The third period of the game saw UMD’s domination, as it was only 18 seconds into it as its own All-American, senior forward Emmanuelle Blais, made the first goal for the Bulldogs, tying the game 1-1. The point came on the power play for UMD, and was only the ninth goal all season that the Red let up during its penalty-kill. Cornell’s penalty-killing statistic worsened even more as another UMD power play goal was made at 14:42 into the third.
With only 5:18 to go, the Red knew it needed another miracle to extend the game in hopes for a win. This miracle came in the form of Jue, who leads the Red senior class in scoring and continued to do so in her second goal of the game. Jue took a hard hit at the end of the second period, but was able to respond to UMD’s goal less than two minutes after it was made, and equalize the score with 3:30 remaining in regulation.
What followed her goal was completely unexpected. The aggressive plays by both teams continued not only for those last three and a half minutes, but they continued on for the length of another hockey game.

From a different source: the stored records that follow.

r2SCAN+rVV10 predicts that actinium oxyiodide (AcOI) (Imm2) has a volume of 28.4 Å³/atom.
HSE06 gives Ti₂ZnLa₂CaO₉ (P2₁/c) a volume of 11.9 Å³/atom.
r2SCAN+rVV10 gives Nb₇O₁₂F₉ (R3) a volume of 15.2 Å³/atom.
r2SCAN+rVV10 predicts that InNaSeS (P3m1) has a volume of 22.3 Å³/atom.
r2SCAN+rVV10 predicts that RuFeTe₂Se₂ (Pm) has a volume of 19.6 Å³/atom.
r2SCANh predicts that BeP (Pbca) has a volume of 13.3 Å³/atom.
r²SCAN predicts that strontium aluminate (SrAl₂O₄) (P2₁) has a volume of 13.7 Å³/atom. Experimentally, it has a volume of 13.71 Å³/atom (diffraction).
r²SCAN predicts that InErO₃ (R3c) has a volume of 13.3 Å³/atom.
r2SCAN+rVV10 gives Mo₃Sc₂ZnN₆ (P3m1) a volume of 10.4 Å³/atom.
r2SCAN+rVV10 gives In3GeTe4 (R-3m) a volume of 28.8 Å³/atom.
r²SCAN predicts that inverse spinel magnesium aluminum oxide (P4₁22) has a volume of 9.3 Å³/atom. Measurements on MgAl2O4 (Fd-3m) find a volume of 9.42 Å³/atom (diffraction).
PBEsol gives TiNbC2 (P4/mmm) a volume of 10.5 Å³/atom.
r²SCAN gives Zr₂HfN₄ (I4̄2d) a volume of 11.0 Å³/atom.
rev-vdW-DF2 predicts that palladium diphosphide (PdP₂) (Cmce) has a volume of 16.5 Å³/atom.
r2SCAN+rVV10 gives RuLa₃N₅ (Pnma) a volume of 16.0 Å³/atom.
r²SCAN predicts that Ga₅PtCo₄ (R3̄m) has a volume of 13.2 Å³/atom.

When ZnCd6Tm2 [P6/mmm] is calculated with r2SCAN, the mean atomic volume is 22.1 Å3/atom.
When Al3Zn3Pd4Ca2 [P6/mmm] is calculated with r2SCAN+rVV10, the mean atomic volume is 17.4 Å3/atom.
We ran PBE on NbCsOS2 [P4mm] and found that its mean atomic volume is 26.4 Å3/atom.
We ran r2SCAN+rVV10 on Cs2GeTe2S [P-1] and found that its mean atomic volume is 39.7 Å3/atom.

* MoSeTe [P-3m1], phosphorus substituting for tellurium (PTe), biaxially strained by +1.2% in the ordered crystal's own (0001) plane, 1 out of 8: LDA (remark: doubtful: it includes the strain energy of another functional's geometry) ΔE_sub 0.34 eV
* NaFeO2 [C2/m], Ni substituting for Fe, 1 in 8: PBEsol (remark: doubtful: the run may have ended in a false, metastable or unconverged electronic or spin state) ΔE_sub 1.19 eV
* IrNi3GeSi3 [Pm], aluminum substituting for silicon (AlSi) (next to 2 Ge, 1 Ir and 5 Ni), substituted fraction x = 1/12: r2SCAN (remark: doubtful: it includes the strain energy of another functional's geometry) ΔE_sub -0.14 eV
* lithium aluminum disulfide [P3m1], cadmium substituting for aluminum (CdAl), substituted fraction x = 1/9: PBEsol ΔE_sub 1.60 eV
* HfTe2, Bi substituting for Te in a sheet, 1 in 24: MACE-MPA-0 (machine-learned potential) ΔE_sub 1.64 eV
* G-phase MnAl12, germanium substituting for aluminum (GeAl), substituted fraction x = 1/24: TPSS (remark: doubtful: it includes the strain energy of another functional's geometry) ΔE_sub 0.23 eV
* La3Co4Sn13 [Pm-3n], indium substituting for tin (InSn) (12-fold site), substituted fraction x = 1/26: PBE (remark: doubtful: it includes the strain energy of another functional's geometry) ΔE_sub 0.01 eV
* HfZrAs2 [P-6m2], Sn substituting for As (next to 6 Zr), 1 in 16: PBE ΔE_sub 1.61 eV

First-principles data

compound	symmetry	system	functional	remark	net magnetization [μB per atom]
BaMnP₂S₈	P-3	(11-20) facet, 8.7-Å-thick slab	r²SCAN	doubtful	0.3
V₃S₄ (vanadium sulfide)	C2/m	(010) facet, 7.9-Å-thick slab	LDA	not the ground state	0.5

HSE06 gives HfZnGa₂ in P4/mmm, no. 123 a density of states within about 0.2 eV of the Fermi level of 0.256 states/eV per atom, a mean Fermi velocity of 8.588 10⁵ m/s, a shear modulus (Hill average) of 69.57 GPa, a Young's modulus (Hill average) of 172.4 GPa, an elastic constant C11 of 198.7 GPa and an elastic constant C12 of 62.30 GPa. WC gives ZnHgTe2 in P3m1 (+3% biaxial strain in the (11-20) plane) an energy relative to the unstrained cell of 12.84 meV/atom and a mean in-plane stress, positive in tension of 2.148 GPa. BEEF-vdW gives Ca₂SeH₂ in P3̄m1, no. 164 a formation energy of -1.13 eV/atom. HSE06 gives SrPdZn in P6̄m2, no. 187 a volume of 24.6 Å³/atom. optB88-vdW predicts that La₄Zn₄Ge₂InSn in Imm2, no. 44 has a density of states within about 0.4 eV of the Fermi level of 0.740 states/eV per atom. HSE06 predicts that CsZn₂BO₃Cl₂ in R32, no. 155 (-1.5% (0001) biaxial strain) has a theoretical smallest direct gap of 5.953 eV, an energy relative to the unstrained cell of 3.249 meV/atom and a mean in-plane stress, positive in tension of -1.475 GPa. PBEsol predicts that BiCuO₂ in P6₃/mmc, no. 194 has a bulk modulus of 107 GPa. HSE06 predicts that SrP in Immm, no. 71 has a theoretical band gap of 0.82 eV. r2SCAN gives AgAlSe2 in P3m1 (remark: without LO-TO splitting) a highest zone-center phonon of 362 cm-1. HSE12 gives Sn₂Si₂CGe₃ in Amm2, no. 38 a density of states within about 0.2 eV of the Fermi level of 0.057 states/eV per atom, a shear modulus (Hill average) of 48.48 GPa, a Young's modulus (Hill average) of 121.3 GPa, a Poisson's ratio (Hill average) of 0.252, a Vickers hardness (empirical estimate) of 7.320 GPa and a longitudinal speed of sound in a polycrystal of 5.355 km/s. PBEsol gives K₃InBr₄ in I4/mmm, no. 139 (under biaxial strain of +3.6% in the (001) plane, other dimensions fixed) an energy relative to the unstrained cell of 10.89 meV/atom and a mean in-plane stress, positive in tension of 1.237 GPa. PBEsol gives Ti₅S₄ in I4/m, no. 87 a bulk modulus of 105 GPa.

Two overtimes occurred in which no changing on the scoreboard could be seen, and it was with 34 seconds left in the third overtime that UMD freshman forward Jessica Wong was finally able to follow through on one of her scoring opportunities that arose during the post-regulation playing time. The score was brought to 3-2 in UMD’s favor, and the NCAA trophy was immediately brought out onto the ice, much to the Red’s grief.
“When the game goes into three overtimes, it can really go either way,” Jue said. “I definitely noticed we were gaining fatigue in the end but in all honesty I don’t really think that [the short benches] played a huge factor. I think we played well with the players that we had and I don’t think having a larger bench would’ve changed too much.”

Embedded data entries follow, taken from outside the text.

HSE06@PBE run on MoTe2 (molybdenum ditelluride), sheet, uniaxial strain of +4.5% in the sheet plane, transverse to the shortest primitive vector, no Poisson relaxation finished: conduction band minimum below the vacuum level = 3.55 eV
mBJ run on Bi1 Fe1 O6 Pb1 Ti1 (space group Imm2), ε_biax = +3% in the (001) plane finished: largest single-site spin moment (m_max) = 4.058 μ_B
PBE+D3(BJ) run on La1 Te6 Y1 (space group Amm2), ε_biax = -1% in the (001) plane finished: DOS within ~0.2 eV of EF = 0.227 states/eV per atom, energy relative to the unstrained structure = 2.647 meV per atom, average in-plane normal stress (+ tensile, − compressive) = -1.578 GPa
SevenNet-0 (machine-learned potential) run on Ga4 In1 N5 (space group R3m) finished: softest optical mode frequency at q = 0 (negative if unstable) = 67.49 cm^-1
MS2 run on rock-salt lanthanum phosphide (space group Fm-3m) (remark: doubtful) finished: DOS within ~0.2 eV of EF = 0.049 states/eV per atom
DFT-PBEsol run on Co1 Ni1 Ru2 (space group P-6m2), in the Ru2PtNi lattice finished: direction-averaged ρλ = 6.779 10⁻¹⁶ Ω m², ab-plane ρ × λ = 5.604 10⁻¹⁶ Ω m², ρ × λ parallel to the c axis = 11.67 10⁻¹⁶ Ω m²
MS2 run on zinc-blende GaAs (space group F-43m), on the lattice of AlAs finished: calculated band gap = 0.86 eV [experiment: unstrained GaAs (zincblende, F-43m): band gap 1.4 eV]
DFT-PBEsol run on As1 Br6 Cs2 Rb1 (space group Fm-3m), under biaxial strain of +1.5% in the (001) plane, other dimensions fixed finished: average electron effective mass = 0.47 m0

First-principles data

compound & space group & case & method & remark & result \\
\hline
monoclinic Pd₃Fe & C2/m & - & DFT (PBEsol) & - & volume 14 Å^3/atom \\
orthorhombic Pb₂TiSnO₆ & Pmm2 & +1.5% (100) biaxial strain & revPBE & - & average electron effective mass 0.57 m_0 \\
monoclinic ordered Cd₀.₅Zn₀.₅MnSe₂ & Pm & +3% biaxial strain parallel to (100), zero out-of-plane strain & DFT (PBE) & - & calculated minimum vertical band gap 0.744 eV \\
monoclinic ordered Bi₂S₁.₅Te₁.₅ & Cm & +2.4% (100) biaxial strain & PBE+D3(BJ) & - & average electron effective mass 0.28 m_0 \\
hexagonal TiB₂ & - & strained +3.38% in shear between [0001] and [1-100] & DFT (PBEsol) & - & minimum optical phonon frequency ω_min at the Γ point (imaginary modes negative) 492.6 1/cm \\
tetragonal IrAl₂ & P4/mmm & - & DFT (PBE) & without LO-TO splitting & highest phonon wavenumber at q = 0 (without LO–TO splitting) 368 1/cm \\
tetragonal CoFeSe₂ & P-4m2 & - & rev-vdW-DF2 & - & average Fermi velocity 3.450 10⁵ m/s \\
orthorhombic HfZrNbN₃ & Imm2 & uniaxial strain ε = +2% along [100] & PET-MAD-S 1.6 (machine-learned potential) & - & energy relative to the unstrained structure 3.304 meV/atom; uniaxial stress (+ tensile, − compressive) 4.632 GPa \\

Despite the final score, however, the game still holds historic value for the Red.
“I’m definitely proud of our teammates and our accomplishments this year. I think we were able to show the hockey world that we deserved to be in the final,” said Jue, adding that she felt that the four seniors on the team made large contributions to the game.
Cornell entered this season with an expected finish of seventh by rankers throughout the nation. Its leading scorer from the 2008-2009 season, then-sophomore forward Rebecca Johnston, would be absent from the team to play in the Olympics. The starting goaltender for the year would be a sophomore who was injured throughout her freshman year. Nothing in particular was standing out in favor of the Red, but the women on the team knew that they could go far. And they did.

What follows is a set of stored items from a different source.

cubic NiTi₂ (Fd3̄m), titanium-site silver (6-fold site), 1 in 16; r2SCAN; lattice constant a 11.25 Å; mean distance from the doped site to its 6 nearest neighbours 2.557 Å; change in volume per atom 0.176 %
rhombohedral Zn₄Mg₃Se₇ (R3m), zinc-site aluminum (site 3 of 4), 25% Al; r2SCAN; lattice constant a 4.161 Å; lattice constant c 69.11 Å; mean distance from the doped site to its 4 nearest neighbours 2.471 Å; change in volume per atom 1.983 %
orthorhombic SnPd₂SrAs (Cmme), arsenic-site lead, 1 in 6; r2SCAN; lattice constant a 6.622 Å; lattice constant b 6.667 Å; lattice constant c 10.11 Å; mean distance from the doped site to its 4 nearest neighbours 2.765 Å; change in volume per atom 1.801 %
monoclinic Ni₂ZrHf₂Si₃ (C2/m); r2SCAN; lattice constant a 9.832 Å; lattice constant b 3.839 Å; lattice constant c 12.90 Å
tetragonal In₃CuAg₁₂ (P4/mmm); r2SCAN; lattice constant a 4.218 Å; lattice constant c 15.95 Å
monoclinic NbHfLaN₃ (P2₁/m); r2SCAN; lattice constant a 5.754 Å; lattice constant b 3.313 Å; lattice constant c 8.579 Å
orthorhombic SnAlCuSe₄ (Imma), copper-site mercury, 1 in 4; r2SCAN; lattice constant a 7.630 Å; lattice constant b 7.738 Å; lattice constant c 10.96 Å; mean distance from the doped site to its 4 nearest neighbours 2.619 Å; change in volume per atom 3.483 %
trigonal Pd₂Co₄Fe₂Mn (P3m1); PBEsol; lattice constant a 2.552 Å; lattice constant c 18.55 Å
SiSn (P-3m1); r2SCAN; lattice constant a 4.244 Å; lattice constant c 13.92 Å
PuPt2 (Fd-3m), Ti substituting for Pu, 1 in 8; PBEsol; lattice constant a 7.565 Å; mean distance from the doped site to its 16 nearest neighbours 3.144 Å; change in volume per atom -1.397 %
rhombohedral Eu₃B₂O₆ (R3̄c), boron-site beryllium, 1 in 8; PBEsol; lattice constant a 8.942 Å; lattice constant c 12.19 Å; mean distance from the doped site to its 3 nearest neighbours 1.555 Å; change in volume per atom -0.500 %
stannite Cu2CdSiTe4 (I-42m), Co substituting for Cu, 1 in 8; r2SCAN; lattice constant a 6.158 Å; lattice constant c 11.83 Å; mean distance from the doped site to its 4 nearest neighbours 2.556 Å; change in volume per atom 0.144 %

For a team that was expected to finish seventh overall, advancing to not only the program’s first top-4 ECAC finish, but also a top-2 NCAA finish in the championship game was a great accomplishment. The Red was able to finish its season in front of a crowd of 1,473 in Minneapolis, Minn. in the longest championship game of college women’s hockey history with a record of 61 saves made by Red goaltender Amanda Mazzotta and three players on the roster named to the first two All-American teams. Their coach was named national coach of the year, and the girls couldn’t have been happier.
“We’re really proud, this really reflects our year,” Rougeau said. “He is a really major reason that we were so successful this year –– he made us build trust in the system and in each other –– and so was key component to our wins.”
Even though the final score of the championship read 3-2, the Red still put up a good fight, with every member of the team earning some time on the ice and proving the dispersed talent of the Red as the women played a close game ending with only 34 seconds left in triple overtime.